RBI Aims To Strengthen Digital Infrastructure With Cloud Storage Services
Updated: Dec 09, 2023 01:15:43pm
RBI Aims To Strengthen Digital Infrastructure With Cloud Storage Services
Mumbai, Dec 9 (KNN) The Reserve Bank of India (RBI) is working on setting up a cloud facility for India’s financial sector to enhance its security, integrity and privacy.
The service, which will be developed by a subsidiary of the central bank, will directly compete with similar services offered by American companies like Amazon, Google and Microsoft.
The central bank is taking the similar approach as it has done with setting up ‘digital public infrastructure’ (DPI).
There the underlying technology is built by the government, and is later outsourced to the private sector for developing various applications.

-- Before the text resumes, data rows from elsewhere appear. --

Machine-learning estimates for materials that may not exist

When Ca₂Ni₃AuGe₄ [P4̄m2, #115] is calculated with ML-r²SCAN, the transverse sound speed is 2.37 km/s.

When a Ga₀.₈₁₂₅In₀.₁₈₇₅Sb/In₀.₈₁₂₅Al₀.₁₈₇₅As₀.₁₂₅P₀.₈₇₅ heterostructure, strained to GaAs₀.₅Sb₀.₅ (001) is calculated with ML-HSE06+SOC, the estimated first layer's gap is 0.461 eV.

We ran ML-r²SCAN on Al₂Cu₂Ni₃Ir₄ [P4mm, #99] and found that its volume is 12.5 Å³/atom.

We ran ML-r²SCAN on NaBeVO4 [Pnma] and found that its zero point energy is 82 meV/atom.

We ran ML-r²SCAN on LaPdPb [P6̄2m, #189] and found that its elastic constant (C33) is 116 GPa.

We ran ML-r²SCAN on Ti₂MoMg [P4/mmm, #123] and found that its states at Fermi level with spin-orbit coupling is 0.87 per eV per atom.

We ran ML-r²SCAN on BaLaGe₂ [Pmmn, #59] and found that its states at Fermi level with spin-orbit coupling is 0.459 per eV per atom.

We ran ML-r²SCAN+rVV10 on ZrSnTe₄ [I4/m, #87] and found that its formation energy with spin-orbit coupling is -0.56 eV/atom.

We ran ML-r²SCAN on Mg5As4P4 [C2/m] and found that its highest phonon frequency is 458 cm-1.

When Sr₂Cu₃O₄ [Ibam, #72] is calculated with ML-r²SCAN, the interband ε2 (5 eV) is 2.82.

We ran ML-r²SCAN+rVV10 on Zr₂Tl₁₂In₃Te₂₃ [Pmmm, #47] and found that its lowest plasma frequency is 0.69 eV.

When Mg₂Ru₃O₈ [C2/m, #12] (300 K) is calculated with ML-r²SCAN, the lattice thermal conductivity (c) is 16.9 W/(m K).

We ran ML-r²SCAN on scandium monoarsenide [Fm3̄m, #225] and found that its vibrational free energy (100 K) is 31.8 meV/atom.

When BeZn₃Cd₄S₈ [P1̄, #2] is calculated with ML-r²SCAN and r²SCAN+rVV10, the highest polar longitudinal frequency is 516 cm-1.

We ran ML-r²SCAN+rVV10 on Mg₅Zn₂Cd₃S₁₀ [P4̄m2, #115] and found that its estimated least direct gap slope with log volume is -3.43 eV.

When ZrZn₂Si [Cmcm, #63] is calculated with ML-r²SCAN, the least unscreened plasma energy over polarisations is 3.16 eV.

The biometric identity programme Aadhaar and United Payments Interface (UPI) are key examples of DPI.
“Banks and financial entities are maintaining an ever-increasing volume of data. Many of them are utilising various public and private cloud facilities for this purpose. The Reserve Bank is working on establishing a cloud facility for the financial sector in India. The proposed facility would enhance the security, integrity and privacy of financial sector data,” RBI said in its statement on developmental and regulatory policies.
The facility will be set up and initially operated by the Indian Financial Technology & Allied Services (IFTAS), a wholly-owned subsidiary of RBI.
Eventually, the cloud facility will be transferred to a separate entity owned by the financial sector participants, the central bank said. The service is intended to be rolled out in a calibrated fashion in the medium term.
While details about the cloud service, especially around its adoption, are yet to be released, the fintech industry is looking forward to whether the central bank would require companies to switch to its cloud offering.
The regulator already has an exhaustive set of norms of localisation of data, and many in the industry believe that the cloud service could take those norms a step further.